When all the levels of the binary tree has nodes except the last level, then it is a complete binary tree.

Even if the last one does not have all the nodes, then it should be filled in such a way that the left most nodes are filled before the right ones. ie. There should not be any gaps in the middle. Now, that makes a left-complete binary tree

A legal heap

Now that clears up "A binary heap (generally referred as heap) is a rooted complete binary tree".

Let's see what heap and the shape properties mean.

Shape-property :

Well, I cheated. The shape property of a heap simply says that the heap must be a left-complete binary tree. So, dangling nodes can appear only on the left-side. No gaps in between.

Heap property :

The children/child of each node should be lesser than the node itself (in case of max heap)

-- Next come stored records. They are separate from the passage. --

Estimates, from a fitted model

# ML-estimated band gap [electron volts]; ML-estimated total thermal conductivity [W/(cm K)]; ML-estimated melting point T_m [kelvin]
Cu1.9Ag0.1ZnSnSe4: 1.00, 0.0279, 1100
SrYCrO4: 3.09, 0.0321, 2400
K0.85Na0.15EuGeS4: 1.73, 0.0133, 1100
beryllium zinc bromide Be0.6Zn0.4Br2: 5.80, 0.0136, 580
Eu2CoGe2S6O: 2.01, 0.0136, 1300
Ge3Sb3.94Ta0.06O12: 4.03, 0.0274, 1200
Mo0.94B0.06Se2: 1.47, 0.212, 1500
InP0.96Sb0.04: 1.25, 0.228, 1200
ordered Na0.5Li0.5ZnInSe3: 2.45, 0.0165, 1100
Rb0.04Cs0.96YHgSe3: 2.51, 0.0058, 1300
Sm4SiO8: 5.52, 0.0189, 2300
sodium rubidium manganese oxide Na1.25Rb0.75Mn3O7: 1.36, 0.0315, 1500
BaB2CdO5: 3.96, 0.0244, 1400
Rb2BiP2S7: 2.07, 0.0066, 870
thallium indium aluminum telluride TlIn0.94Al0.06Te2.04: 0.80, 0.00405, 1000
OsClS: 1.23, 0.104, 1100
Na2TeW2O10 (P-1): 3.42, 0.0244, 1200
In2Se2.07Te0.93: 1.57, 0.0108, 1100
Yb0.4Lu0.6VO4: 3.62, 0.0480, 2100
Na2Cd(SiSe3)2: 2.69, 0.0083, 920
NaCl0.5F0.5 (Fm-3m): 8.76, 0.060, 1100
titanium tin oxide Ti0.8Sn0.2O2: 3.13, 0.057, 1800
BiGa3(DyO3)4: 3.63, 0.0199, 1800
K6Gd2EuGe6Se19: 1.94, 0.0071, 1000
Ba3.96Sr0.04As2Br3: 1.56, 0.0086, 1400
RbAsPbS4: 2.01, 0.0074, 780
sodium tin oxide Na2Sn2O5 (Pna2_1): 3.74, 0.0443, 1600
HfAg2Se3: 1.04, 0.00409, 1200
barium silver chromium oxide BaAg3Cr4O12: 1.20, 0.0135, 1200
MnAg2GeSe4: 1.53, 0.00490, 1000
Cu3As0.27Sb0.73S4 (I-42m): 0.97, 0.0269, 920
Sr5Al3Ga3Se11O9: 2.44, 0.0140, 1200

The children/child of each node should be greater than the node itself (in case of min heap)

Representing Heap in an array :

The easiest and the general way of representing a heap is using an array. You'll see how the complete/shape property of the heap makes it easier to represent in an array.

Just read the tree left to right (level-order traversal, if you like it that way)

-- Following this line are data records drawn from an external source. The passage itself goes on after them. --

{"formula": "Cu(110) contact to ML SnS", "xc": "ML-r²SCAN+rVV10 with HSE06 band edges", "remark": "this method failed a lab check", "n-type Schottky barrier height [eV]": 0.72}
{"formula": "orthorhombic LaAsTe(101) covered by hexagonal WN(0001)", "xc": "ML-r²SCAN+rVV10 with HSE06 band edges", "remark": "this method failed a lab check", "n-type Schottky barrier height [eV]": 0.18}
{"formula": "ZrCd7GaGePt2", "sg": "P6_3mc", "xc": "ML-r2SCAN", "heat of formation [eV atom⁻¹]": -0.28}
{"formula": "ZrRh2Ir", "sg": "P4/mmm", "xc": "ML-r2SCAN", "heat of formation [eV atom⁻¹]": -0.77}
{"formula": "Al4CrSi7P10Pb", "sg": "P3_121", "case": "temperature: 300", "xc": "ML-r2SCAN", "Tr(κ_L)/3 of the isotopically pure material at 300 K (BTE, r2SCAN functional) [W/m-K]": 7.2}
{"formula": "SrMgGe", "sg": "Pnma", "case": "antisite Mg on the Sr sublattice (Mg_Sr), at the chemical potential limit most favorable to the defect", "xc": "ML-r²SCAN with HSE06 band edges", "remark": "further charges may be stable", "formation energy with the Fermi level at midgap [eV]": 0.58}
{"formula": "Y2MoN3", "sg": "Pnma", "xc": "ML-r2SCAN", "heat of formation [eV atom⁻¹]": -1.46}
{"formula": "SAsSe2", "sg": "P4/mmm", "case": "(101) surface", "xc": "ML-r²SCAN+rVV10", "γ_surf [J m⁻²]": 0.15}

Calculating location of children and parent in array :

The root is the first item of the array

Indices of Children can be calculated, known a parent index, using the simple calculation :

Child 1 = 2i +1
Child 2 = 2i +2

where i is the index of the parent


Again, the index of the parent can be calculated by reversing the formula

Index of parent given a child index is

Parent = i/2  (round the result to the lower bound)


So, considering the image above, the children of 5 at index 2 are items located in indices 5 and 6 which are 2 and 3

Fun facts :

1) A sorted array is a min heap

2) Unlike a Stack, a JVM heap has nothing to do with the heap data structure. Though rumor has it that the usage of name "heap" for its memory area comes from one of the early languages using Heap datastructure to store objects in memory at runtime.

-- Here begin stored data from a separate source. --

A fitted model's guesses for possibly hypothetical materials (not first-principles results)

ML-r2SCAN predicts that BaIn2HgTe5 (space group Amm2) has a static dielectric constant of 18.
Ac2GaN3 (space group P21/c) | ML-r²SCAN+rVV10 | modulus of elasticity in shear 52 GPa
CaPt2 (space group P63/mmc) | ML-r²SCAN | modulus of elasticity in shear 58 GPa
In3SbSe3 (space group Pmn21) | ML-r²SCAN+rVV10 | modulus of elasticity in shear 14 GPa
CaAsO₃ (space group Cmcm) | ML-r²SCAN | modulus of elasticity in shear 56 GPa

Formula & Theory & Remark & Estimated E$_{Tauc}$ [eV] \\
\hline
Zr$_{0.81}$Ti$_{0.14}$Hf$_{0.05}$O$_2$ glass & ML-r2SCAN with HSE06's shift & a learned potential made the glass; this method failed a lab check & 4.49 \\
amorphous La38N31Bi22Si9 oxide & ML-r2SCAN with HSE06's shift & a learned potential made the glass; this method failed a lab check & 3.86 \\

monoclinic Rh2Mg3Y2 (C2/m, monoclinic) was studied in ML-r²SCAN, where its ħω_p equals 3.7 eV.
Pt2Si on β-Ga2O3(100) was studied in ML-r²SCAN, where its interface energy E_int equals 0.6 J/m².
Mo_V in monoclinic zinc metavanadate (C2/m, monoclinic) was studied in ML-DD-RSH-CAM (remark: further charges may be stable), where its (+1/0) charge transition level above the VBM equals 3.0 eV.
Within ML-r2SCAN+rVV10, the (20-1) surface of BiSb (Cm) is found to have a γ_surf of 0.4 J/m².
Within ML-HSE06, La2ZrCu2As2Se8 (C2/m) is found to have a clamped-ion dielectric permittivity ε(∞) of 12.
Within ML-r²SCAN, orthorhombic IrNbGe (Pnma, orthorhombic) is found to have a formation energy of -0.6 eV per atom.
a-Ca50Se27Ag14As9 was studied in ML-r2SCAN with HSE06's shift (remark: a learned potential made the glass; this method failed a lab check), where its predicted optical band gap (Tauc) equals 2.0 eV.
Sb_Te in tetragonal barium ditelluride (I4/mcm, tetragonal) was studied in ML-HSE06 (remark: further charges may be stable), where its (0/-1) charge transition level above the VBM equals 0.2 eV.
monoclinic Pb2NaSbCl8 (P2/m, monoclinic) was studied in ML-r2SCAN+rVV10, where its formation energy equals -1.4 eV per atom.
The (132) surface of orthorhombic FeTi10Sc4As8 (Cmmm, orthorhombic) was studied in ML-RPBE, where its E_ad of S using RPBE equals -3.1 eV.
monoclinic AlGaTe3 (Cc, monoclinic) was studied in ML-r²SCAN, where its lattice contribution to the thermal conductivity at 300 K (directional average, single isotope per element, r2SCAN + BTE) equals 4 W/m·K.
Within ML-r2SCAN+rVV10 and HSE06, monoclinic PtOsN4O5F8 (Cm, monoclinic) is found to have a clamped-ion dielectric permittivity ε(∞) of 2.9.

1 million nodes = 20 levels :

Since Heap is a complete binary tree (remember : no spaces in between), the maximum number of levels is easy to calculate.

First level 	=	1

Second level 	=	2 	=	2^1

Third level 	=	4 	= 	2^2

Fourth level 	= 	8	=	2^3


...

eg. until 4th level, there are 15 nodes.

or

total number of nodes until 4th level = 2^4 -1.


In other words, the height of the heap = log base 2 (n) (round to the upper bound)

Applications of Heaps:

A heap could be used to implement a priority queue, which is a queue that orders entities not a on first-come first-serve basis, but on a priority basis. So, since the heap has the minimum or the maximum key at the top, the next "priority" item is at the top with a removal time of 0(1).

Also, Heaps are used in the Heap Sorting algorithm which has the worst case performance of 0 (n log n). No wonder Heap sort is the preferred sorting algorithm for all the mission critical applications.